Poland: SNMCMG1 Marks 40th Anniversary
On Tuesday, 29 October 2013, SNMCMG1 marked 40 years of service afloat with a ceremony in port, during the harbour phase of Exercise STEADFAST JAZZ 2013.
More than 260 crewmembers from six SNMCMG1 ships participated in this event along with former commanders of the Group and official guests from all over Europe. The ceremony marks 40 years of continuous mine counter-measures capability for the NATO Response Force (NRF) and non-NRF operations, as well as other activities provided by the Group during periods of peace and periods of crisis.
The Standing NATO Mine Countermeasures Group 1 is currently comprised of the flagship ORP ‘Kontradmiral Xawery Czernicki’ (Poland) and five minehunters: BNS Narcis (Belgium), ENS Admiral Cowan (Estonia); FGS Dillingen (Germany), HNLMS Makkum (The Netherlands) and HNOMS Rauma (Norway).
Maritime Command Deputy Chief of Staff for Plans, Commodore Dan MacKeigan, Royal Canadian Navy, participated in the ceremony alongside the Commander of the Maritime Operations Center of the Polish Navy, Vice Admiral Stanislaw Zarychta.
“It is an honour to be in Poland to help commemorate this milestone in the history of allied naval service,” said MacKeigan. “Our minesweeper groups have a proud legacy of making the seas safer for all mariners, military and civilian alike, through their efforts to keep the sea lines of communication open and safe.”
SNMCMG1 was formed in the Belgian port of Ostend on 11 May 1973, and was originally called ‘Standing Naval Force Channel.’ The Group was under the command of NATO’s English Channel Force Commander.
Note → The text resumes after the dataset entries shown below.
Si 1.983 7.626 16.659
Si 5.532 -0.001 16.772
Si 7.658 2.307 16.802
Si 3.095 3.179 16.95
Si 4.944 5.049 17.069
O 9.173 9.49 17.189
O 6.631 1.105 17.326
O 6.96 7.593 17.355
O 10.617 0.45 17.996
H 8.354 2.871 17.983
O 4.979 9.896 17.951
H 2.193 8.05 18.059
O 0.003 5.424 18.236
O 2.589 2.566 18.412
O 5.544 5.592 18.495
Hf 5.949 8.011 19.063
Hf 9.256 10.248 19.305
Hf 1.075 1.463 19.438
O 7.722 8.997 19.384
O 1.697 10.351 19.491
O 3.895 7.877 19.57
O 10.614 2.854 19.747
Hf 3.669 9.992 19.725
O 8.579 6.133 19.822
O 8.111 0.902 19.869
O 4.361 1.023 19.98
O 5.985 2.991 20.009
Hf 10.122 4.861 19.989
Hf 3.969 3.14 20.305
O 10.115 8.753 20.303
Hf 6.83 4.908 20.447
O 2.514 4.563 20.527
O 5.503 9.668 20.602
O 10.539 0.408 20.739
O 8.528 3.761 20.662
O 6.517 7.075 20.69
Hf 6.282 0.819 20.795
O 2.106 1.97 21.081
O 4.84 5.028 21.105
Hf 3.339 6.598 21.147
Hf 8.379 7.84 21.141
Hf 9.228 1.997 21.386
O 0.365 5.289 21.548
Hf 0.86 9.597 21.48
O 1.534 7.658 21.57
O 2.945 10.057 21.632
O 7.608 9.937 21.872
O 7.316 1.923 22.179
O 4.082 2.843 22.309
Hf 1.664 3.827 22.32
O 4.442 7.657 22.319
O 9.158 6.371 22.387
O 6.934 4.931 22.493
O 5.246 0.426 22.65
O -0.214 2.834 22.552
Hf 3.194 0.849 22.774
O 10.21 8.762 22.847
Hf 5.692 9.107 22.781
O 3.055 5.44 22.952
Hf 0.178 6.786 22.998
O 1.097 -0.224 23.249
O 7.427 7.973 23.198
Hf 5.047 4.531 23.255
O 9.255 0.761 23.358
O 2.043 2.261 23.692
Hf 8.628 9.764 23.705
Hf 7.862 6.022 24.002
Hf 0.213 1.485 24.096
Hf 6.779 1.492 24.093
O 0.875 5.049 24.057
O 1.65 7.736 24.347
O 6.052 3.272 24.44
O 3.307 -0.269 24.5
O 5.754 6.009 24.505
O 6.694 10.354 24.454
O 9.946 6.67 24.824
O 4.976 8.592 24.756
Hf 2.632 5.999 24.96
O 3.689 4.245 25.099
O 8.563 4.441 25.199
Hf 1.665 9.575 25.283
O 0.261 2.87 25.543
O 5.112 1.345 25.558
O 8.023 1.523 25.734
O 8.905 9.631 25.689
O 0.731 0.402 25.794
Hf 10.526 4.811 25.765
O 7.665 7.074 25.816
Hf 4.799 10.281 25.901
Hf 5.69 7.258 26.102
Hf 4.387 2.994 26.422
O 1.418 5.665 26.547
O 3.673 6.838 26.495
Hf 9.42 7.78 26.565
O 0.369 8.702 26.75
Hf 7.793 3.304 26.812
O 3.068 9.485 26.793
O 5.935 4.211 26.897
O 6.247 9.207 27.045
Hf 8.027 -0.122 27.286
O 2.511 2.707 27.345
O 9.769 3.386 27.347
Hf 0.484 1.835 27.363
O 9.895 5.997 27.499
O 4.501 0.341 27.926
O 9.828 0.502 27.864
O 7.084 1.708 27.968
Hf 2.329 6.676 28.12
O 6.14 6.745 28.108
O 8.899 8.905 28.204
O 1.442 0.227 28.551
O 7.829 4.327 28.731
O 3.676 5.307 28.691
Hf -0.059 9.727 28.684
O 4.74 2.965 28.764
Hf 3.136 9.937 28.806
Hf 5.866 4.902 28.873
Hf 10.077 4.628 29.007
O 1.662 8.474 29.016
O 0.529 2.987 29.09
O 6.957 -0.421 29.181
Hf 2.506 3.637 29.152
O 1.194 5.379 29.183
Hf 6.4 8.497 29.161
Hf 5.649 1.177 29.258
O 4.422 8.481 29.258
O 7.508 7.362 30.486
O 10.207 10.235 30.514
O 4.448 -0.006 30.652
O 2.782 2.432 30.732
O 5.367 4.865 30.797
H 7.296 2.288 30.884
O 9.758 5.107 30.913
H 2.668 6.987 31.151
O 6.112 9.031 31.592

The motivation behind this group’s creation was primarily to ensure safety of navigation around the ports of the English Channel and northwest Europe. In the event of a major conflict, the Group was to change area of operation for the North Sea around the coast of West Germany.
In 2000, its area of operation was significantly expanded, and the name changed to ‘Mine Countermeasures Force Northern Europe.’
The emergence of new threats and security challenges led NATO to adapt to its new strategic environment and to expand the spectrum of its tasks. Following the 2002 NATO Prague summit, the group was renamed ‘NATO Response Force MCM Force Northern Europe’ to reflect this new responsibility.
In 2006, the group was given its current name. Like its Mediterranean counterpart, SNMCMG2, the command of the group is handed over annually to a senior officer appointed by one of the participating nations on a rotational basis.
SNMCMG1’s mission is to provide continuous and far-reaching maritime mine countermeasures capability for operations in peacetime and periods of conflict. The group is therefore engaged in search and disposal operations within NATO but also with NATO partners.
Among other missions, the Group conducts Historical Ordnance Disposal operations to minimize the threat from old WWII mines for all those who use the sea for their benefit – fishermen, cargo ships, ferries and the like.